Housing minister Rachel Maclean pledged the imminent reform of the Leasehold Advisory Service, called out Churchill Retirement Living for gaming the ground rent ban, pledge to end the “assured tenancy trap” and reiterated the government’s commitments to reform leasehold in a strong speech to the APPG.
The speech repeated – again – the government’s now familiar commitments to reform leasehold, but did so with a degree of insistence that the moment was coming.
Before addressing these she said that the “assured tenancy trap” where leases are more than £250pa outside London and £1,000pa within the capital – where the properties are the principal home – will be dealt with in the Renters Reform Bill.
Rachel Maclean also criticised the “egregious issue” of Churchill Retirement Living ” who had chosen “to bend the rules of the Leasehold Reform (Ground Rent) Act”.
Churchill Retirement Living had issued a slew of new leases – 400, according to the minister – just before the new ground rent ban applied to retirement housing on 1 April 2023 that included ground rents which, in some cases exceeded £600.

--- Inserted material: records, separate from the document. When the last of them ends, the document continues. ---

A slab (H16O58Si32), relaxed in r2SCAN+rVV10 with the first 34 atoms held:
106
Lattice="12.0481 0 0 -0.1842 12.0409 0 0 0 30" pbc="T T F"
H 6.495 8.504 6
H 1.397 2.37 6.221
H 5.891 4.253 6.189
H 11.44 11.547 6.236
O 0.269 11.59 6.618
O 0.771 2.226 6.933
O 8.161 3.645 7.092
H 10.634 4.226 7.212
Si 6.606 3.958 7.436
Si 6.571 8.685 7.449
Si 0.771 0.764 7.654
O 7.192 10.182 7.744
H 2.94 4.14 7.884
Si 9.444 3.98 8.027
O 5.941 2.668 8.148
O 7.549 7.546 8.092
O 5.076 8.57 8.086
O 2.237 0.405 8.21
O 6.488 5.182 8.481
O 9.145 0.083 8.704
O 11.695 0.874 8.784
O 9.067 5.368 8.81
O 3.884 10.753 8.875
O 9.703 2.679 8.951
Si 7.654 6.183 8.968
Si 7.948 10.878 9
Si 3.326 0.06 9.346
Si 10.2 1.178 9.301
Si 4.285 9.267 9.312
O 8.806 9.659 9.647
O 2.968 8.441 9.835
O 6.863 11.426 10.101
O 5.329 9.28 10.562
O 2.308 11.819 10.685
Si 2.979 4.295 9.354
O 3.072 5.888 9.518
Si 5.341 2.506 9.635
O 4.485 1.142 9.653
O 4.333 3.697 10.007
O 1.745 3.645 10.206
O 7.399 6.402 10.553
Si 2.864 7.04 10.602
O 6.591 2.65 10.65
O 10.467 1.08 10.87
O 1.406 6.788 11.271
Si 9.113 9.529 11.277
O 9.174 3.249 11.541
O 4.094 7.12 11.667
O 10.529 10.171 11.728
Si 7.072 11.624 11.681
Si 7.738 2.52 11.757
Si 1.378 3.321 11.765
O 9.019 7.998 11.783
O 8.115 0.941 11.855
Si 10.46 2.301 11.923
O 11.819 3.156 11.888
Si 7.74 7.014 12.012
Si 5.05 8.419 11.955
O 7.96 10.343 12.084
Si 2.033 0.292 12.162
O 2.109 1.933 12.222
O 6.455 7.872 12.513
O 0.315 11.917 12.501
O 5.793 11.922 12.642
O 1.8 4.626 12.679
Si 1.213 6.165 12.76
O 4.308 9.385 13.009
Si 11.337 10.765 13.013
O 8.073 5.898 13.142
O 7.228 2.973 13.196
O 10.208 1.603 13.339
O 2.827 11.634 13.253
O 11.753 6.095 13.355
O 0.217 9.559 13.571
O 1.942 7.317 13.673
Si 3.609 10.431 14.024
O 10.259 11.338 14.145
Si 9.33 0.525 14.229
Si 6.26 0.071 14.275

“Churchill had issued leases on incomplete developments, so they could continue to charge ground rent on new properties after the 1 April [2023] cut-off date,” said Rachel Maclean.
“The Secretary of State Michael Gove himself wrote to Churchill to express his concerns. And in response to that, they decided to do the right thing, I am pleased to say, and remove ground rent terms from all developments launched after 1 April this year, irrespective of whether leases have been granted or not. And that is very good news for nearly 400 potential customers.”
Inheritances slashed as value of retirement homes plunges
The Times found that three quarters of homes built by Churchill Retirement Living have lost money when resold, with owners struggling to find buyers prepared to pay the ground rent and service charges.
The minister turned to the Leasehold Advisory Service, after hearing “many representations that this body needs to improve”.
“We are clear that it needs to be more impactful, more customer friendly and more efficient service. We want it to highlight and strongly advocate for the issues that leaseholders and park home owners face, because they really do face some shocking issues and things need to change to address them. And we want this new body to do just that. So we are recruiting a new chair of lease and a board to support them, and we hope to take forward this very important work.”
The minister also said that she had met with the Competition and Markets Authority, which “continues to work behind the scenes with developers and landlords and freeholders to secure settlements where properties were sold with aggressively escalating ground rents.
This is a particular issue now that inflation has made many ground rents rise more aggressively than 10-year doublers, which prompted the scandal that was brought to public attention by LKP in autumn 2016.
The minister paid tribute to campaigners who have repeatedly exposed the failings in leasehold, and emphasised the importance for campaigners to involve MPs in their disputes, such as Justin Madders, co-chair of the APPG and co-patron of LKP, who writes regularly to her and this has resulted in her acquiring “a huge amount of knowledge and real world experience from the ground”.
She then addressed the reforms, long advocated by LKP and articulated by the Law Commission as long ago as 2017.
“We know that leaseholders find the process for extending their lease or buying their freehold prohibitively expensive, complex and lacking transparency, and we understand many right to manage applications fail on technicalities.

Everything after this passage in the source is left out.